> **Task instructions**
Among the records below, which lines contain the string "from"? Report them.

> **Material supplied**
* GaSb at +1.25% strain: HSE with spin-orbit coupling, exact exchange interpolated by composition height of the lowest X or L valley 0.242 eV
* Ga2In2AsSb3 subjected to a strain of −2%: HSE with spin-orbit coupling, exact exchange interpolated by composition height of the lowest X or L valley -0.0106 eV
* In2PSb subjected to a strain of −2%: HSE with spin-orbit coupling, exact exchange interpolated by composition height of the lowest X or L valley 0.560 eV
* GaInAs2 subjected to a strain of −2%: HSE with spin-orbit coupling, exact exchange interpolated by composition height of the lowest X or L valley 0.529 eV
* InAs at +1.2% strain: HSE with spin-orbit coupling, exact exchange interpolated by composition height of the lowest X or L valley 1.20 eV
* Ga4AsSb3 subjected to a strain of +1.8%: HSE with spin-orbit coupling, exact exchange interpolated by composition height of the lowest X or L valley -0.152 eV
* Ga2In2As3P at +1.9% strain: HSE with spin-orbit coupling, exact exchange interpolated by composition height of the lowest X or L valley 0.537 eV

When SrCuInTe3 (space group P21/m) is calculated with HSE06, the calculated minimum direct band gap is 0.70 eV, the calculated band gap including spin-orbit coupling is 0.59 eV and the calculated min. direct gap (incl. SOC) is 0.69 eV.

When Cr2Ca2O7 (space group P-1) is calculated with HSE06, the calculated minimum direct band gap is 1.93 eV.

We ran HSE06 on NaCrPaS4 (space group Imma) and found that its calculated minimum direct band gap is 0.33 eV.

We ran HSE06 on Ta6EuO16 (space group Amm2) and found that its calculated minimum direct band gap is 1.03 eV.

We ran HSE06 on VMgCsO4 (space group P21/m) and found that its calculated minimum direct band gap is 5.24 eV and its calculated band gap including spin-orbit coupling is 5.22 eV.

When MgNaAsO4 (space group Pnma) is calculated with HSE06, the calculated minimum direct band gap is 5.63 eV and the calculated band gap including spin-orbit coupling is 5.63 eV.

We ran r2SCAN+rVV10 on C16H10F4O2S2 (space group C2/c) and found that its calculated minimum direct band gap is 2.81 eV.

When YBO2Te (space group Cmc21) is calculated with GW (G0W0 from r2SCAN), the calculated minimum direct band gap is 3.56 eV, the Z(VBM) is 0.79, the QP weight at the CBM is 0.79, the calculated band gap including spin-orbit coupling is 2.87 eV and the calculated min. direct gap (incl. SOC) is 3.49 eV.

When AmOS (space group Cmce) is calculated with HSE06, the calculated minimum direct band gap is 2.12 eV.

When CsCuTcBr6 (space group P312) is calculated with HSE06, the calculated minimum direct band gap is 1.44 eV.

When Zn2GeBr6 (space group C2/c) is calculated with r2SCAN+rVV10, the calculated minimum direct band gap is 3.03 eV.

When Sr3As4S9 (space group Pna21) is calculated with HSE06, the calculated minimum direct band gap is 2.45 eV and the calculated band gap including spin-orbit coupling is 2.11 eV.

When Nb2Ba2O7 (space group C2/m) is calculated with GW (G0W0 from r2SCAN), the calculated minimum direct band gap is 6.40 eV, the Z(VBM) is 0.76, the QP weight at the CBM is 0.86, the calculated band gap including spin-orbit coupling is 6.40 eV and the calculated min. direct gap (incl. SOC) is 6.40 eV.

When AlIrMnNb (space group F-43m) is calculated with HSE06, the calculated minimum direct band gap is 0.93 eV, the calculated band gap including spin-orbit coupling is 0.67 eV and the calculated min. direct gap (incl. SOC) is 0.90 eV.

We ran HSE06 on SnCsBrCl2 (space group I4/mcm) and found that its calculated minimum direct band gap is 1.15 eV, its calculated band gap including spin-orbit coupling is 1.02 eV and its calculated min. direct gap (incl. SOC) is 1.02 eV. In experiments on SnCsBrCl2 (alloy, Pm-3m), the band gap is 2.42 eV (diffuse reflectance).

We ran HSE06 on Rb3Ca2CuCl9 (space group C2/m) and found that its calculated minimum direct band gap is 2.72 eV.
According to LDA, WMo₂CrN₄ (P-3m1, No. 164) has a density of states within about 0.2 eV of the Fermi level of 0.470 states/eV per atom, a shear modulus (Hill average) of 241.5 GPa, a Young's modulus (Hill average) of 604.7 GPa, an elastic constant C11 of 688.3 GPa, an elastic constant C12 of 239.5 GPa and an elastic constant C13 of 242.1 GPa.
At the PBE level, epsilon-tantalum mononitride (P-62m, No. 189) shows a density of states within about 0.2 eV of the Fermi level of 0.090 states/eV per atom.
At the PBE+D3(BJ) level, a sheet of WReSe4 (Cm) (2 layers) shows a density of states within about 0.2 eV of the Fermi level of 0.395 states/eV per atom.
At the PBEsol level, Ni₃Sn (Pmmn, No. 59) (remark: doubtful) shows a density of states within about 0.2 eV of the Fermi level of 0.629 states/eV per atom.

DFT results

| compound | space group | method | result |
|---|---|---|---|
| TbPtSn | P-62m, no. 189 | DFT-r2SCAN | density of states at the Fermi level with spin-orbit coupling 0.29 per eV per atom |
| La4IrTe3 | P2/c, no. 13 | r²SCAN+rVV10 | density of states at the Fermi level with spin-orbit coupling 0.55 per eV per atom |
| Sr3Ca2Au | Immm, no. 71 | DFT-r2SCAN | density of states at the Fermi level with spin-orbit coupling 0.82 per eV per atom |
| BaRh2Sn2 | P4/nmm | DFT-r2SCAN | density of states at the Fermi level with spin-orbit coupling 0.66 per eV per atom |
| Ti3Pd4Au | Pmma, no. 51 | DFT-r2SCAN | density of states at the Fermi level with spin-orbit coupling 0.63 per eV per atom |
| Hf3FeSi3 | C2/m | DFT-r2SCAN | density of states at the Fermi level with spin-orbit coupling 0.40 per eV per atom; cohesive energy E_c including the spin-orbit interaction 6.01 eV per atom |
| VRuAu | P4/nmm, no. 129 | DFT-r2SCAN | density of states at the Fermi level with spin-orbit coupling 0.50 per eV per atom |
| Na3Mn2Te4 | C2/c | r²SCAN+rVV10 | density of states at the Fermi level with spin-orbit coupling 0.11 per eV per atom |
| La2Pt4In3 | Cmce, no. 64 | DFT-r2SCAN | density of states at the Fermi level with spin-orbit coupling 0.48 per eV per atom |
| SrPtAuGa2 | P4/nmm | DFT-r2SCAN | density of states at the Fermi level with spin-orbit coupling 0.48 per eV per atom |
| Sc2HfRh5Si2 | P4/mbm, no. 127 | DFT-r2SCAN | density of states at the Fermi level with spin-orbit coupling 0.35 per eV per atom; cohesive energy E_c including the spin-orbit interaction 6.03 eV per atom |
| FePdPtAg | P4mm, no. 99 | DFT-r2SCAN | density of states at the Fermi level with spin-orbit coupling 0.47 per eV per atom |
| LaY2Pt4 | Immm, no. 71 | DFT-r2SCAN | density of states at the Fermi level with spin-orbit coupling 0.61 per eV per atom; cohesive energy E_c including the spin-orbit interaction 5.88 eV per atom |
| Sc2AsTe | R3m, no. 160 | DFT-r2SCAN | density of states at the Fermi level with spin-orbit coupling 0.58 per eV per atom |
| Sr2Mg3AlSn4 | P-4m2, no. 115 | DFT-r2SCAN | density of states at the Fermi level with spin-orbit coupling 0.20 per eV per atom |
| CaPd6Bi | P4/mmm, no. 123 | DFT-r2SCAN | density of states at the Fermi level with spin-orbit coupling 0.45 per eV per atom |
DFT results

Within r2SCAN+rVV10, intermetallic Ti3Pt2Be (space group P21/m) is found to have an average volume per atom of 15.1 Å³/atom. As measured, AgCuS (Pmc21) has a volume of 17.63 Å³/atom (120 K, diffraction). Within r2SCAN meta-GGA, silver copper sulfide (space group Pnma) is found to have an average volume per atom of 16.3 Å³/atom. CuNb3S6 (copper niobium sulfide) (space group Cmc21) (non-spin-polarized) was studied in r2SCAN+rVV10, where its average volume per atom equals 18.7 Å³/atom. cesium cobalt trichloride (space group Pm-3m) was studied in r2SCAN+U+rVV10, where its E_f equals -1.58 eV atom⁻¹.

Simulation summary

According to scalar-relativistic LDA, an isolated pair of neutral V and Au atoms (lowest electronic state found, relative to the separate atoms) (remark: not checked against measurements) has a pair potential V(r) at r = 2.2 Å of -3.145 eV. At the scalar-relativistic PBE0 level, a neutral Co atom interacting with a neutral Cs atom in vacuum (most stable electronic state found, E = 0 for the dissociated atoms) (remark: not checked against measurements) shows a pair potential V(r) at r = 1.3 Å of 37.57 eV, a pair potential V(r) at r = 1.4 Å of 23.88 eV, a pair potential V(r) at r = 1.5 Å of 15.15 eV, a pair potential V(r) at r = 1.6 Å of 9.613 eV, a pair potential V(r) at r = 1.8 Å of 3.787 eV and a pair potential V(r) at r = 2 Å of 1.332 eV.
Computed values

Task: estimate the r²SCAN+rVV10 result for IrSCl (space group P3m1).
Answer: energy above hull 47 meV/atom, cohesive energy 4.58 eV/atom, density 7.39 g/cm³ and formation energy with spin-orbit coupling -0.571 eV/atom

> **Answer box**
When YBO2Te (space group Cmc21) is calculated with GW (G0W0 from r2SCAN), the calculated minimum direct band gap is 3.56 eV, the Z(VBM) is 0.79, the QP weight at the CBM is 0.79, the calculated band gap including spin-orbit coupling is 2.87 eV and the calculated min. direct gap (incl. SOC) is 3.49 eV.
When Nb2Ba2O7 (space group C2/m) is calculated with GW (G0W0 from r2SCAN), the calculated minimum direct band gap is 6.40 eV, the Z(VBM) is 0.76, the QP weight at the CBM is 0.86, the calculated band gap including spin-orbit coupling is 6.40 eV and the calculated min. direct gap (incl. SOC) is 6.40 eV.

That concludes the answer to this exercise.